The structure and evolution of protoplanetary disks are primarily governed by disk angular momentum transport via magnetic ?eld. Previous magnetohydrodynamical simulations of protoplanetary disks have shown that the strength of the net vertical magnetic field (the large-scale magnetic field threading the disk) determines the efficiency of disk accretion. However, how the distribution of the net vertical magnetic fields in the disks evolves is highly uncertain both observationally and theoretically.
The goal of this study is to study the coupled evolution of the mass and net vertical magnetic field in protoplanetary disks. We construct a one-dimensional disk model that treats the radial advection and diffusion of the gas surface density and net vertical magnetic field simultaneously. We consider accretion by angular momentum transport driven by magnetic winds. Based on the results of previous non-ideal magnetohydrodynamical simulations, the mass accretion rate is given as a function of magnetic field strength and distance from the central star.
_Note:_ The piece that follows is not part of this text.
First-principles data

interstitial hydrogen in low-density amorphous InGaZnO$_4$ (5.53 g/cm³), mean over samples by DD-PBE0 (remark: a learned potential made the glass; not checked against measurements; some of its traps are shallow in r2SCAN, and may ionise in a larger cell) -> depth of the thermodynamic transition level ε(+1/-1) below the CBM, using the most stable site for each charge 0.06 eV
substitutional N at the O site in a-InGaZnO with In:Ga:Zn = 2:2:1, O site with d(O–Ga) = 1.84 Å, d(O–Zn) = 2.02 Å, d(O–In) = 2.09 Å in the defect-free cell by HSE06 (remark: a learned potential made the glass; not checked against measurements, and a related check on crystals missed; the RPA puts such levels lower in energy; one site in one model) -> trap depth E$_c$ − E$_t$ (+/-) 0.63 eV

We find that when magnetic diffusion outside the disk is inefficient and net flux inside the disk is conserved, the mass accretion rate increases with time and disk dispersal can occur on a timescale comparable to observations. We also find that the late stage of the disk evolution is self-similar, with the surface density and net field strength approaching a power law of orbital radius and time. We analytically derive a self-similar solution that describes the late-stage accretion. Our results suggest that magnetically driven accretion can explain the observed lifetimes of protoplanetary disks if the disks lose vertical magnetic flux slowly. Still, the stellar accretion rate predicted from our model is more than an order of magnitude smaller than the observed stellar accretion rate. This indicates that mechanisms other than magnetic disk winds are also needed to account for disk accretion around young stars.